DIRECTIONS -> Report, as a bare number, how many lines of the material below contain the word "theoretical".

DATASET ->

========

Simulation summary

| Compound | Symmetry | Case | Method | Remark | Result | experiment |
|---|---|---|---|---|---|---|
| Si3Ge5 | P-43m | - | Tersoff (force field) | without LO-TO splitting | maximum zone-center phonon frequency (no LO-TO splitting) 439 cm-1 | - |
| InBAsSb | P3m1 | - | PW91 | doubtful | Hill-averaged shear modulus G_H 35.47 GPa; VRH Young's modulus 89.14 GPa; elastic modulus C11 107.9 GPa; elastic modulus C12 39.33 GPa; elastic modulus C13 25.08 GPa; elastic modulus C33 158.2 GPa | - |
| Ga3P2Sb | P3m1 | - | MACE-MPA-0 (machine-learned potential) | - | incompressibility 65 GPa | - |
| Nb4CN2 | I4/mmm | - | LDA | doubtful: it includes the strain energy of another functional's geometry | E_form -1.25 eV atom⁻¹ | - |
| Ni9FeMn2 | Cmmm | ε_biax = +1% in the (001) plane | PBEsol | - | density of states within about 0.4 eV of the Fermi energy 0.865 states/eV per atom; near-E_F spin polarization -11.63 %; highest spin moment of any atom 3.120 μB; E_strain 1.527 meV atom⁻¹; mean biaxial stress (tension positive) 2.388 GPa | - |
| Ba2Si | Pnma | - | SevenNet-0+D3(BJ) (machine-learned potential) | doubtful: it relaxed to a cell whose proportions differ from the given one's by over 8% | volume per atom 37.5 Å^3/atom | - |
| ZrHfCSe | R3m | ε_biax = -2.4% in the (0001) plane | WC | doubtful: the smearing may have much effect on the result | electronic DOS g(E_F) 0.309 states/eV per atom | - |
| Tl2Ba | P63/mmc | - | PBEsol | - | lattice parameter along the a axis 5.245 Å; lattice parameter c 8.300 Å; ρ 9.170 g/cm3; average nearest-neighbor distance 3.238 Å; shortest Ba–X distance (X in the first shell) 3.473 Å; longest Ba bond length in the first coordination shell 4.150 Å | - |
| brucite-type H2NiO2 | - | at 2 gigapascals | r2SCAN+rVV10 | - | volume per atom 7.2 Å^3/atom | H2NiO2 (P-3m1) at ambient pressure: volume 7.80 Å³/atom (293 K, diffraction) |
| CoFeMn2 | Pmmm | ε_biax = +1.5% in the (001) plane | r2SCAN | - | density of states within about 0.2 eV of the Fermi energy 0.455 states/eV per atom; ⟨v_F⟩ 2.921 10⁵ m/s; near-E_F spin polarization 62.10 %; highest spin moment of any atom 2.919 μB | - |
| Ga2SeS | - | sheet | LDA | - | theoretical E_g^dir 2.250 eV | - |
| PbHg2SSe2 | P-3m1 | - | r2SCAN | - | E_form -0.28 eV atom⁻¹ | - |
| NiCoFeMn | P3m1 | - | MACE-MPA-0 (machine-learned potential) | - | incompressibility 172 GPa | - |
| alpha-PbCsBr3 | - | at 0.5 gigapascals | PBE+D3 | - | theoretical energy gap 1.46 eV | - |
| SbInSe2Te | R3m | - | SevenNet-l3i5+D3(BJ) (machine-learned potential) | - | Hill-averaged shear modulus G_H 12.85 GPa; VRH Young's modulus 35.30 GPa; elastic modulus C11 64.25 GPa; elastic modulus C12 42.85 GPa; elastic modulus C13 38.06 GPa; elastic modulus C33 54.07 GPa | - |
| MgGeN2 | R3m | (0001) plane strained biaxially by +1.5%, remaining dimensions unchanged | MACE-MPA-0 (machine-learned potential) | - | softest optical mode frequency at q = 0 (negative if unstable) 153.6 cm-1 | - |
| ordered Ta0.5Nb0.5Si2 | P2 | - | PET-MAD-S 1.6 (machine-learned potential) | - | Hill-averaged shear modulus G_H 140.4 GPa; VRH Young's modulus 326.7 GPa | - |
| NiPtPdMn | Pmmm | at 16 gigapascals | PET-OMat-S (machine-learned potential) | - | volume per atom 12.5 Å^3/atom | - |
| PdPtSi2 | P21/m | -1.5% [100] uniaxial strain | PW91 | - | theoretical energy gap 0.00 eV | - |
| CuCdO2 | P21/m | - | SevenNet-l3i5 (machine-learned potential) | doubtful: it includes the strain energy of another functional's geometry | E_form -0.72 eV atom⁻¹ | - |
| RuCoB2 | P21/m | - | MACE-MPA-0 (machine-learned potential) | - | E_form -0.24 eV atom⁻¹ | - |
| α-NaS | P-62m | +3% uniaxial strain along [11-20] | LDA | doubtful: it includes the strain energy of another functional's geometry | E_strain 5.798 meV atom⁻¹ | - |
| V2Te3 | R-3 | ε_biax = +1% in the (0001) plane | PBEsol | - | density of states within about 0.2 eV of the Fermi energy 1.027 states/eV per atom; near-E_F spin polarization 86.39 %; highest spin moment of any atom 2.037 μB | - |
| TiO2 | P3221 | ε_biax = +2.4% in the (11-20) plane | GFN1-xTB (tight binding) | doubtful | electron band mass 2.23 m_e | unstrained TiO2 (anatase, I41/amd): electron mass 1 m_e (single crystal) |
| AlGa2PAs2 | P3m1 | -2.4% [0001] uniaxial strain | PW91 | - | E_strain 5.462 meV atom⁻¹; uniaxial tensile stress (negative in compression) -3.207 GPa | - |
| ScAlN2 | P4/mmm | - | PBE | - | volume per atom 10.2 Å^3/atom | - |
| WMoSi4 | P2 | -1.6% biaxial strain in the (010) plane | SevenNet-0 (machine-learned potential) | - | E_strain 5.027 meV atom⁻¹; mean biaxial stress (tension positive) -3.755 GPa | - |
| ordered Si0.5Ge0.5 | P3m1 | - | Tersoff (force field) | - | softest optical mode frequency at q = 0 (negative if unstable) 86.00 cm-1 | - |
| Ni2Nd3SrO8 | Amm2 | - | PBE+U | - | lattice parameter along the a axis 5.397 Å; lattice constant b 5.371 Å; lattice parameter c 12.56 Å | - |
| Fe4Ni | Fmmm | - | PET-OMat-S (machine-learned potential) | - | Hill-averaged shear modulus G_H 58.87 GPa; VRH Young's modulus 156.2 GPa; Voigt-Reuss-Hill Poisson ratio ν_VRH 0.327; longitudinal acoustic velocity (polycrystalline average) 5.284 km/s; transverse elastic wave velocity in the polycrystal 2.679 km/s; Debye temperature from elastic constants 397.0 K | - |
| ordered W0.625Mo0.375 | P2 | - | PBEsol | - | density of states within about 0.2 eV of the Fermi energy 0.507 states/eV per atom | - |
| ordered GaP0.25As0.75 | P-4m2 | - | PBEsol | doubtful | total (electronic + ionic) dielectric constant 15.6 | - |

========

TASK OUTPUT -> 3